College Grad Can’t Take College Classes?
by Tj Schmidt • February 21, 2019
Dustin Ferretti, a homeschool graduate who also holds a bachelor’s degree from Nyack College, wanted to acquire some additional knowledge by enrolling in a few college classes.
However, admissions officials at Dutchess Community College said that despite his proven academic success, they couldn’t accept him based on his high school credentials.
Dustin was told that his homeschool diploma wasn’t good enough, and that he had to apply to his local school board for a letter of substantial equivalency. This document attests that a student’s education is substantially equivalent to that received in public schools. It is supposed to be issued, according to the state Department of Education, as confirmation for a “home instruction program that adheres to the standards of regulations at each stage of the process.”
Degrees of Proof
The problem with this request is that New York law does not require any student to have an accredited diploma in order to be admitted to college.
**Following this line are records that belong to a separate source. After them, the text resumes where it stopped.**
First-principles data

zinc-blende GeSi [#216], Ca at the Ge position (Ca_Ge), ordered structure, charge state -2, off-center Ca by hybrid DFT (HSE06) (remark: from a small supercell, whose images affect the defect strongly) → distance from Ca to Si (the 3 nearest Si among the neighbors of Ca and of its starting site) 2.81 Å, stretching force constant between Ca and Si (the 3 nearest Si among the neighbors of Ca and of its starting site) 4.8 eV/Å², distance from Ca to Si (the 4th nearest Si among the neighbors of Ca and of its starting site) 2.86 Å, stretching force constant between Ca and Si (the 4th nearest Si among the neighbors of Ca and of its starting site) 4.2 eV/Å²
3C-SiC, Ca at the C position (Ca_C), spin-1/2 defect with net charge +3, Ca in an off-center position by DFT (PBEsol) (remark: from a small supercell, whose images affect the defect strongly) → distance from Ca to Si (the 2 nearest Si among the neighbors of Ca and of its starting site) 2.42 Å, stretching force constant between Ca and Si (the 2 nearest Si among the neighbors of Ca and of its starting site) 11.0 eV/Å², distance from Ca to C (the 4 nearest C among the neighbors of Ca and of its starting site) 2.53 Å, stretching force constant between Ca and C (the 4 nearest C among the neighbors of Ca and of its starting site) 1.8 eV/Å², distance from Ca to Si (the 3rd to 4th nearest Si among the neighbors of Ca and of its starting site) 2.73 Å, stretching force constant between Ca and Si (the 3rd to 4th nearest Si among the neighbors of Ca and of its starting site) 5.7 eV/Å²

When the aqueous [YF3(H2O)4] complex (capped octahedral, singlet) is calculated with ωB97M-V/SMD//B3LYP-D4 with no outer waters, the intrinsic atomic orbital charge on Y is 1.45 e, the mean intrinsic atomic orbital charge per F ligand is -0.68 e, the mean intrinsic atomic orbital charge per water ligand is 0.14 e and the intrinsic atomic orbital charge on the most positive H is 0.428 e.
When the aqueous [Y(SO4)(H2O)7]⁺ ion (square antiprismatic, singlet, ligand bound by 1 sulfuryl O; ligand, in any protonation state: sulfate) is calculated with ωB97M-V/SMD//B3LYP-D4 with no outer waters, the intrinsic atomic orbital charge on Y is 1.46 e, the intrinsic atomic orbital charge on the SO4 ligand is -1.52 e, the mean intrinsic atomic orbital charge per water ligand is 0.15 e and the intrinsic atomic orbital charge on the most positive H is 0.434 e.
We ran ωB97M-V/SMD//B3LYP-D4 with no outer waters on aqueous [YF5(H2O)]²⁻ (octahedral, singlet) and found that its intrinsic atomic orbital charge on Y is 1.41 e, its mean intrinsic atomic orbital charge per F ligand is -0.71 e, its intrinsic atomic orbital charge on the water ligand is 0.13 e and its intrinsic atomic orbital charge on the most positive H is 0.428 e.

Calculated properties

| compound | symmetry | theory | V/N [Å^3/atom] |
|---|---|---|---|
| Fe2Ba2N3 | Cmce, No. 64 | r²SCAN | 18.2 |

Additionally, while a homeschool student generally needs a letter of substantial equivalency from his local superintendent or needs to show that he has met the high school equivalency requirements (either by taking the exam or by earning 24 college credits in specific subjects) there is one other option. If a student has already earned a college degree, that is sufficient to confirm his graduation from high school.
Over the past few months, Dustin and his wife struggled to reason with the college but never were able to convince admissions officials that his college degree trumped his (supposedly) deficient homeschool diploma. I called and emailed Dutchess Community College to point out that Dustin was eligible to be admitted to the college under New York law.
Within days, I heard from the Ferretti family and Dutchess Community College that all issues had been cleared up and that Dustin was eligible to be admitted.